“Goodbye” Oscar Wilde Died 30 November 1900

 

 

Oscar Fingal O’Flahertie Wills Wilde (16 October 1854 – 30 November 1900) was an Irish writer and poet who became one of London’s most popular playwrights in the early 1890s. He was fluent in both French and German.

His only novel, The Picture of Dorian Gray was published in1890.  He subsequently wrote his drama Salome in 1891 in French in Paris, but it was refused a licence for England due to the  prohibition of Biblical subjects on the English stage

While his masterpiece, The Importance of Being Earnest (1895), was still on stage in London, Wilde had the Marquess of Queensberry prosecuted for libel.
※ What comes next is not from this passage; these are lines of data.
DFT results

With DFT-PBEsol, we obtain for Ti2Pt [I4/mmm] an elastic Debye temperature of 368.6 K.
In experiments on ZrW2O8 (P213), the volume is 17.44 Å³/atom (diffraction). Calculations on trigonal ZrW2O8 [P-3m1, No. 164] with PET-OMat-S+D3(BJ) (machine-learned potential) yield a volume of 17 Å³/atom.
Calculations on monoclinic Ag2In2STe3 [C2, No. 5] (at a pressure of 1.5 GPa) with DFT-HSE06 (remark: without LO-TO splitting) yield a highest zone-center phonon of 302 cm-1.
With DFT-PBEsol, we obtain for Ba4MgS5 [R-3m] (on the lattice of Ba4MgSe5) (remark: without LO-TO splitting) a highest zone-center phonon of 259 cm-1.
With DFT-r2SCAN, we obtain for monoclinic La2Hf2O7 [C2/m, No. 12] a bulk modulus of 109 GPa.
With DFT-HSE06, we obtain for monoclinic AgSO3 [P21/m, No. 11] (remark: doubtful: this method may have relaxed the cell to another structure than the given one; without LO-TO splitting) a highest zone-center phonon of 1151 cm-1.
With DFT-HSE06, we obtain for triclinic Zn5S3TeSe [P1, No. 1] (remark: doubtful: it includes the strain energy of another functional's geometry) an energy of mixing from Zn5S3Se2 and Zn5S3Te2 in the C2 structure of 3.816 meV/atom.
With DFT-r2SCAN, we obtain for NaClF2 [C2/m] a static dielectric constant of 7.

Simulation summary

Within ωB97M-V//ωB97X-D3(BJ), the homogeneous gas reaction in which W(CO)5 oxidatively adds CH3CH2I to afford W(C2H5)I(CO)5 (remark: this method missed its lab check on transition metals' reaction enthalpies) is found to have an enthalpy change of the reaction at 298 K of -92.0 kJ/mol, a ΔG_rxn (100 °C, 1 bar) of -28.8 kJ/mol, a ΔG_rxn (200 °C, 1 bar) of -11.5 kJ/mol, a ΔG_rxn (300 °C, 1 bar) of 5.7 kJ/mol and a ΔG_rxn (400 °C, 1 bar) of 22.6 kJ/mol.

the reaction of AlH(CH3)2 with HCOOH to form AlH(HCOO)(CH3) and CH4 in the gas phase was studied in PW6B95-D3(BJ)//ωB97X-D3(BJ), where its enthalpy change of the reaction at 298 K equals -214.8 kJ/mol.

the gas-phase reaction Ge(vinyl)Cl3 → GeHCl3 + C2H2 was studied in ωB97M(2)//PBE0-D3(BJ) (remark: not checked against measurements), where its reaction enthalpy ΔHr at T = 298 K equals 177.9 kJ/mol.

the gas-phase reaction Al(CH3CH2CH2CH2)(CH3)2 → Al(CH3CH2CH2CH2)(CH3) + CH3 was studied in rev-vdW-DF2//PBE0-D3(BJ) (remark: not checked against measurements), where its reaction enthalpy ΔrH at T = 298 K equals 328.6 kJ/mol.

Within ωB97M-V//ωB97X-D3(BJ), the reaction of HfF4 with HCl to form HfClF3 and HF in the gas phase (remark: this method missed its lab check on transition metals' reaction enthalpies) is found to have an enthalpy change of the reaction at 298 K of 23.5 kJ/mol, a ΔG_rxn (100 °C, 1 bar) of 20.1 kJ/mol, a ΔG_rxn (200 °C, 1 bar) of 19.2 kJ/mol, a ΔG_rxn (300 °C, 1 bar) of 18.4 kJ/mol and a ΔG_rxn (400 °C, 1 bar) of 17.6 kJ/mol.

Within r2SCAN-D4//PBE0-D3(BJ), the gas-phase reaction HfCp(NMe2)3 → HfCpH(NMe2)2 + MeN=CH2 (remark: not checked against measurements) is found to have a reaction enthalpy ΔHr at T = 298 K of 184.4 kJ/mol.

the gas-phase reaction Si(CH3)3(N(C(CH3)(NCH(CH3)2))(CH(CH3)2)) → Si(CH3)3(N(C(CH3)(NCHCH3))(CH(CH3)2)) + CH3 was studied in rev-vdW-DF2//PBE0-D3(BJ) (remark: not checked against measurements), where its reaction enthalpy ΔrH at T = 298 K equals 289.5 kJ/mol.

Within ωB97M-V//ωB97X-D3(BJ), the gas-phase reaction Si(CH3)2(N(CH3)2)2 + SiCl(OSiH3)3 → SiCl(CH3)2(N(CH3)2) + Si(OSiH3)3(N(CH3)2) (second reactant: a molecular model of a chloride; surface modeled: silica) (remark: not checked against measurements) is found to have an enthalpy change of the reaction at 298 K of -26.8 kJ/mol, a ΔG_rxn (100 °C, 1 bar) of -24.8 kJ/mol, a ΔG_rxn (200 °C, 1 bar) of -24.8 kJ/mol, a ΔG_rxn (300 °C, 1 bar) of -24.9 kJ/mol and a ΔG_rxn (400 °C, 1 bar) of -25.0 kJ/mol.

Within r2SCAN+rVV10//PBE0-D3(BJ), the gas-phase reaction Al(N(CH3)2)2(iPr-amd) → Al(CH3CH(CH2)NC(CH3)NCH(CH3)CH3)(N(CH3)2) + HN(CH3)2 (iPr-amd: N,N'-diisopropylacetamidinate) (remark: not checked against measurements) is found to have a reaction enthalpy ΔrH at T = 298 K of 213.3 kJ/mol.

Within ωB97M-V//ωB97X-D3(BJ), the gas-phase silylation AlF3 + SiH2Cl2 → Al(SiHCl2)F2 + HF (remark: not checked against measurements) is found to have an enthalpy change of the reaction at 298 K of 176.6 kJ/mol, a ΔG_rxn (100 °C, 1 bar) of 176.8 kJ/mol, a ΔG_rxn (200 °C, 1 bar) of 177.5 kJ/mol, a ΔG_rxn (300 °C, 1 bar) of 178.2 kJ/mol and a ΔG_rxn (400 °C, 1 bar) of 179.0 kJ/mol.

the gas-phase reaction Hf(CH3O)(MeCp)2(CH3) + cyclo[NHSiH2NHSiH2] → Hf(NHSiH2NHSiH2CH3)(CH3O)(MeCp)2 (second reactant: a molecular model of a silazane ring of two Si; surface modeled: silicon nitride) was studied in PW6B95-D3(BJ)//ωB97X-D3(BJ) (remark: not checked against measurements; a structure keeps a stray imaginary mode), where its enthalpy change of the reaction at 298 K equals -138.0 kJ/mol.

Within rev-vdW-DF2//PBE0-D3(BJ), the gas-phase reaction Zr(N(CH3)2)4 → ZrH(N(CH3)2)3 + CH3NCH2 (remark: not checked against measurements) is found to have a reaction enthalpy ΔrH at T = 298 K of 180.7 kJ/mol.

the gas-phase reaction Cu(acac)2 → Cu(CH3C(O)CHCO)(acac) + CH3 (acac: acetylacetonate) was studied in RPBE//PBE0-D3(BJ) (remark: not checked against measurements), where its reaction enthalpy ΔrH at T = 298 K equals 234.7 kJ/mol.

the gas-phase reaction SiH3OCH(CH2N(CH3)2)(CH3) → SiHOCH(CH2N(CH3)2)(CH3) + H2 was studied in r2SCAN+rVV10//PBE0-D3(BJ) (remark: not checked against measurements), where its reaction enthalpy ΔrH at T = 298 K equals 125.6 kJ/mol.

the gas-phase ligand exchange MoH2Cp2 + BCl3 → MoHCp2Cl + BHCl2 was studied in ωB97M-V//ωB97X-D3(BJ) (remark: not checked against measurements), where its enthalpy change of the reaction at 298 K equals 13.1 kJ/mol, its ΔG_rxn (100 °C, 1 bar) equals 8.6 kJ/mol, its ΔG_rxn (200 °C, 1 bar) equals 7.8 kJ/mol, its ΔG_rxn (300 °C, 1 bar) equals 7.0 kJ/mol and its ΔG_rxn (400 °C, 1 bar) equals 6.3 kJ/mol.

the gas-phase reaction Cu(hfac)2 + NH3 → Cu(NH2)(hfac) + Hhfac (hfac: hexafluoroacetylacetonato) was studied in PBE0-D3(BJ) (remark: not checked against measurements), where its reaction enthalpy ΔHr at T = 298 K equals 107.0 kJ/mol and its reaction entropy at 298 K and 1 bar equals 60 J/(mol K).

Within ωB97M-V//ωB97X-D3(BJ), the gas-phase insertion reaction of SiH2 with GaF3 giving Ga(SiH2F)F2 is found to have an enthalpy change of the reaction at 298 K of -304.3 kJ/mol, a ΔG_rxn (100 °C, 1 bar) of -254.5 kJ/mol, a ΔG_rxn (200 °C, 1 bar) of -240.5 kJ/mol, a ΔG_rxn (300 °C, 1 bar) of -226.4 kJ/mol and a ΔG_rxn (400 °C, 1 bar) of -212.4 kJ/mol.

the gas-phase reaction SbH2(NiPr2) → SbH + HNiPr2 was studied in PBE0-D3(BJ) (remark: not checked against measurements), where its reaction enthalpy ΔHr at T = 298 K equals 63.2 kJ/mol and its reaction entropy at 298 K and 1 bar equals 152 J/(mol K).

the gas-phase reaction TeHPh → Te + C6H6 was studied in r2SCAN-D4//PBE0-D3(BJ) (remark: not checked against measurements; spin-orbit coupling is treated only roughly), where its reaction enthalpy ΔHr at T = 298 K equals 69.1 kJ/mol.

the gas-phase oxidative addition TaHCp2 + H2 → TaH3Cp2 was studied in ωB97M-V//ωB97X-D3(BJ) (remark: this method missed its lab check on transition metals' reaction enthalpies; strong spin-orbit coupling is left out), where its enthalpy change of the reaction at 298 K equals -117.4 kJ/mol, its ΔG_rxn (100 °C, 1 bar) equals -64.3 kJ/mol, its ΔG_rxn (200 °C, 1 bar) equals -49.7 kJ/mol, its ΔG_rxn (300 °C, 1 bar) equals -35.0 kJ/mol and its ΔG_rxn (400 °C, 1 bar) equals -20.2 kJ/mol.

Within rev-vdW-DF2//PBE0-D3(BJ), the gas-phase reaction Ni(CH2CHCH2)Cp → NiHCp + CH2CCH2 (remark: not checked against measurements) is found to have a reaction enthalpy ΔrH at T = 298 K of 309.1 kJ/mol.

the vapor-phase conversion of RuF5 and BH3 into RuHF4 and BH2F by exchange of ligands was studied in PW6B95-D3(BJ)//ωB97X-D3(BJ) (remark: not checked against measurements), where its enthalpy change of the reaction at 298 K equals -239.3 kJ/mol.

Within CCSD(T)//PBE0-D3(BJ), the gas-phase reaction Ta(NEt)(OiPr)3 → Ta(NEt)(OH)(OiPr)2 + propene (remark: not checked against measurements) is found to have a reaction enthalpy ΔHr at T = 298 K of 72.9 kJ/mol.

Within PBE0-D3(BJ), the gas-phase reaction VEt4 + NH3 → VEt3(NH2) + C2H6 (remark: not checked against measurements) is found to have a reaction enthalpy ΔHr at T = 298 K of -108.2 kJ/mol and a reaction entropy at 298 K and 1 bar of 10 J/(mol K).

The Marquess was the father of Wilde’s lover, Lord Alfred Douglas. The charge carried a penalty of up to two years in prison. The trial unearthed evidence that caused Wilde to drop his charges and led to his own arrest and trial for gross indecency with other men. After two more trials he was convicted and imprisoned for two years’ hard labour.

 

 

 

In 1897, in prison, he wrote De Profundis, which was published in 1905. Upon his release he left immediately for France and never returned to Ireland or Britain. There he wrote his last work, The Ballad of Reading Gaol (1898), a long poem outlining the harshness of prison life. He died destitute in Paris at the age of forty-six.